Document excerpt —
┌──

This program takes any given English sentence, and then runs it through Altavista’s Babelfish translation engine 7 times, translating into one language, then plugging the result in and translating back to English, then translating that into the next language, continuing through Japanese, Chinese, French, Italian, Portuguese, Spanish and German. It takes a little while, but in the end, you’re presented with a step-by-step view of what happened. The results are sometimes strange, occaisionally funny, and always dead wrong.

For instance, the title of this post is 0ccasional probable he translation of the machine of controll with. This, as you might suspect, is the product of Multibabel. The original phrase I entered was “Computer translation can sometimes prove troublesome”.

Although this program is a slightly biased test (I doubt that asking a series of professional translators to pass along a phrase like this would result in the same phrase at the end), it does show the difficulties of current web based automated translation engines. I particularly enjoyed this quote, by the program author on the program website:

As of September 2003, translation software is almost good enough to turn grammatically correct, slang-free text from one language into grammatically incorrect, barely readable approximations in another.

Sadly, this hasn’t changed all that much since then. There are people working hard to improve it, and strides are being taken, but it’s still a long journey ahead.

So, try Multibabel, get a few chuckles, and just in case anybody you know is tempted to just translate that essay for their language class online, remember:

if immediate translation of the stupid we-machine or the thymus of
vist two, collapse; of that disabled person, you with you

(Which was originally: “When you use machine translation to cheat, you’ll look stupid, dishonest, or both; and no matter what, you’ll fail.”)

└──

Required tasks —
• A. Which languages does the post about Multibabel name as the ones the program continues through? List them all in the order given.
• B. Do these statements agree with the post about Multibabel? Answer yes or no for each and quote the deciding words: (i) The program's results are right some of the time. (ii) The program shows each stage of what happened to the sentence. (iii) The writer considers the program a completely unbiased test.
• C. What original phrase did the writer of the post about Multibabel enter to get the post's title?

Data listing —

┌──

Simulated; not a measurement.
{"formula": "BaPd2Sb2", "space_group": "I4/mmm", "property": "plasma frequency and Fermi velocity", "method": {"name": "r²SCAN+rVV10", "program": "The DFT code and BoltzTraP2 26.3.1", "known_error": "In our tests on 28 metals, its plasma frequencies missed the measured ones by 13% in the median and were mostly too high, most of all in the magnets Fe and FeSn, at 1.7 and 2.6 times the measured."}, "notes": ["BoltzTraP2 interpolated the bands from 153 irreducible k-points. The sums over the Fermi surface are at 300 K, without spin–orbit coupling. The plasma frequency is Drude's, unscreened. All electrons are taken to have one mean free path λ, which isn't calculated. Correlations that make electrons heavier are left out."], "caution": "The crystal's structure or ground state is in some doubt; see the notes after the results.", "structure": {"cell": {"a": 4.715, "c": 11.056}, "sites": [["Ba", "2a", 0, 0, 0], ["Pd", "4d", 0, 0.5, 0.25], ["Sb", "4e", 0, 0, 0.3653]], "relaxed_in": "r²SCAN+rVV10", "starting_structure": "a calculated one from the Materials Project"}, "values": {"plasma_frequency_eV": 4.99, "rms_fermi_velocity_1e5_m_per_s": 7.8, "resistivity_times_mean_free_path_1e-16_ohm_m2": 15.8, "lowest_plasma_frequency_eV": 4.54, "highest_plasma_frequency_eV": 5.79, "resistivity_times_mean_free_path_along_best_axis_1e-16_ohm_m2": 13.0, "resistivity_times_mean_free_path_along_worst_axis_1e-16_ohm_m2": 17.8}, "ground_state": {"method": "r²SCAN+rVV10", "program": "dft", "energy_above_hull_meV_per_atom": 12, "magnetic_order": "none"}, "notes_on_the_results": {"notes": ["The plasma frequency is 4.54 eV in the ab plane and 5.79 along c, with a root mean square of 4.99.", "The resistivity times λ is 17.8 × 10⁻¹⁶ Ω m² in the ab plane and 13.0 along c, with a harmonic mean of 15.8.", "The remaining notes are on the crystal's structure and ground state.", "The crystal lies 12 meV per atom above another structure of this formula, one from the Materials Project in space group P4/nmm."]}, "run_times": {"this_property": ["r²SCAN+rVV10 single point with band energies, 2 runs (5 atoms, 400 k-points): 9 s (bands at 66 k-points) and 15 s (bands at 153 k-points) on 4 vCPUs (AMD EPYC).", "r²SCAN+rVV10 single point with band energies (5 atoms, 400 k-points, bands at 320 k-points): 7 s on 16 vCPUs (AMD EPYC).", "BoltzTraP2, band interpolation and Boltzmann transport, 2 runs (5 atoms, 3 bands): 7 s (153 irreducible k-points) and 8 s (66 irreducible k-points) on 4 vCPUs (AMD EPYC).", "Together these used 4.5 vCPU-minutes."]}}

└──
┌──

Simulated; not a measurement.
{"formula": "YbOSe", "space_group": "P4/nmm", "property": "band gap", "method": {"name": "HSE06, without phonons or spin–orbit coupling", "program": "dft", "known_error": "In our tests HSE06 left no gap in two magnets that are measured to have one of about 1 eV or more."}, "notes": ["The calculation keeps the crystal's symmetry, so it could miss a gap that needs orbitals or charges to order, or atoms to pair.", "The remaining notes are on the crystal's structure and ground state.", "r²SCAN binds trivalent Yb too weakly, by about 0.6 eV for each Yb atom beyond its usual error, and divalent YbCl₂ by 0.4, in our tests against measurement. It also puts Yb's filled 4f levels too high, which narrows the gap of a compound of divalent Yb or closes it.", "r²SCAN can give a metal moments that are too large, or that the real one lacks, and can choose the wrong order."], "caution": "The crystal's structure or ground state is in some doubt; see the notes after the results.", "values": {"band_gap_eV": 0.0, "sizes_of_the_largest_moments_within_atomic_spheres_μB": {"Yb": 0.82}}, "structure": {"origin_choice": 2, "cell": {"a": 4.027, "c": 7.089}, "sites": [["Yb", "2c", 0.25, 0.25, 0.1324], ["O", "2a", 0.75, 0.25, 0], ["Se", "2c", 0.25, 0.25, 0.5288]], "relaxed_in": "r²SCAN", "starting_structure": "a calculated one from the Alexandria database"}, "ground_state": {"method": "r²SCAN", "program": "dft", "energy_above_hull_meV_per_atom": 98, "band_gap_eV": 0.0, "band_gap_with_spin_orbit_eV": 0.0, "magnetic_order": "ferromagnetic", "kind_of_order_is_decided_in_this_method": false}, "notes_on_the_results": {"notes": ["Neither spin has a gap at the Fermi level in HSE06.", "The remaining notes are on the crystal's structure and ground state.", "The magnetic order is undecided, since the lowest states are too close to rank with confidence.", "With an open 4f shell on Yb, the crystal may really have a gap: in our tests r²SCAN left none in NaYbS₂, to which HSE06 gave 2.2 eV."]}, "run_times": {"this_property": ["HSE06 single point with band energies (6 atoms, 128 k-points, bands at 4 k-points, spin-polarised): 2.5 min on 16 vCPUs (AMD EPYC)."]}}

└──
┌──

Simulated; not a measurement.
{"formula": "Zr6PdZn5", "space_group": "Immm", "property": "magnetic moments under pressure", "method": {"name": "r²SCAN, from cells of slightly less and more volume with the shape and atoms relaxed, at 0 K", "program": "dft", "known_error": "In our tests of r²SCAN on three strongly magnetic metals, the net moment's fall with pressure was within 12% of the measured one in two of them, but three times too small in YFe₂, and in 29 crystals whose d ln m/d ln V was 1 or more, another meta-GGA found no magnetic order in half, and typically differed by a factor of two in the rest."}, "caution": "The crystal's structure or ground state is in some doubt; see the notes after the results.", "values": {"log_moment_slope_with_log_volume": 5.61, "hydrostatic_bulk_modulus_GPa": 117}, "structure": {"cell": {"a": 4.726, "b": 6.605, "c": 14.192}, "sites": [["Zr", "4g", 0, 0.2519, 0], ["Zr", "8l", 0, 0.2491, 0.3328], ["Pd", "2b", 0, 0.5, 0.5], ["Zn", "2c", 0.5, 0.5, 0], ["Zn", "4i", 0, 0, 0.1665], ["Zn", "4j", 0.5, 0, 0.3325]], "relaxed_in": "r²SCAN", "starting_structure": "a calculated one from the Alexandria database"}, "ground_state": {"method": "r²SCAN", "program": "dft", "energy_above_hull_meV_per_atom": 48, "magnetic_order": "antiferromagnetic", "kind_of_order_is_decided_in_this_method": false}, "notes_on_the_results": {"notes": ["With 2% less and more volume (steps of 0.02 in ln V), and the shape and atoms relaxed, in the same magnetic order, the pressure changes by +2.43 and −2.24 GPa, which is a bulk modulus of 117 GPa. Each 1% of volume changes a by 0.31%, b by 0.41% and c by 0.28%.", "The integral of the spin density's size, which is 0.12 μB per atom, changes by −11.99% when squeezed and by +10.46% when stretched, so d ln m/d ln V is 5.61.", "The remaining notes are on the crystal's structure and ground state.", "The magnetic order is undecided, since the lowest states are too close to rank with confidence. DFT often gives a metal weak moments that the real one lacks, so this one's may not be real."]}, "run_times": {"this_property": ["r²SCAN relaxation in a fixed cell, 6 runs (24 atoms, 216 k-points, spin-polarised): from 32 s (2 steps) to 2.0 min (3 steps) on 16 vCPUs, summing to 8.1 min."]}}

└──

Set of answers —
• A.
- Japanese
- Chinese
- French
- Italian
- Portuguese
- Spanish
- German

• B.
(i) No: "always dead wrong"
(ii) Yes: "you’re presented with a step-by-step view of what happened"
(iii) No: "this program is a slightly biased test"

• C. “Computer translation can sometimes prove troublesome”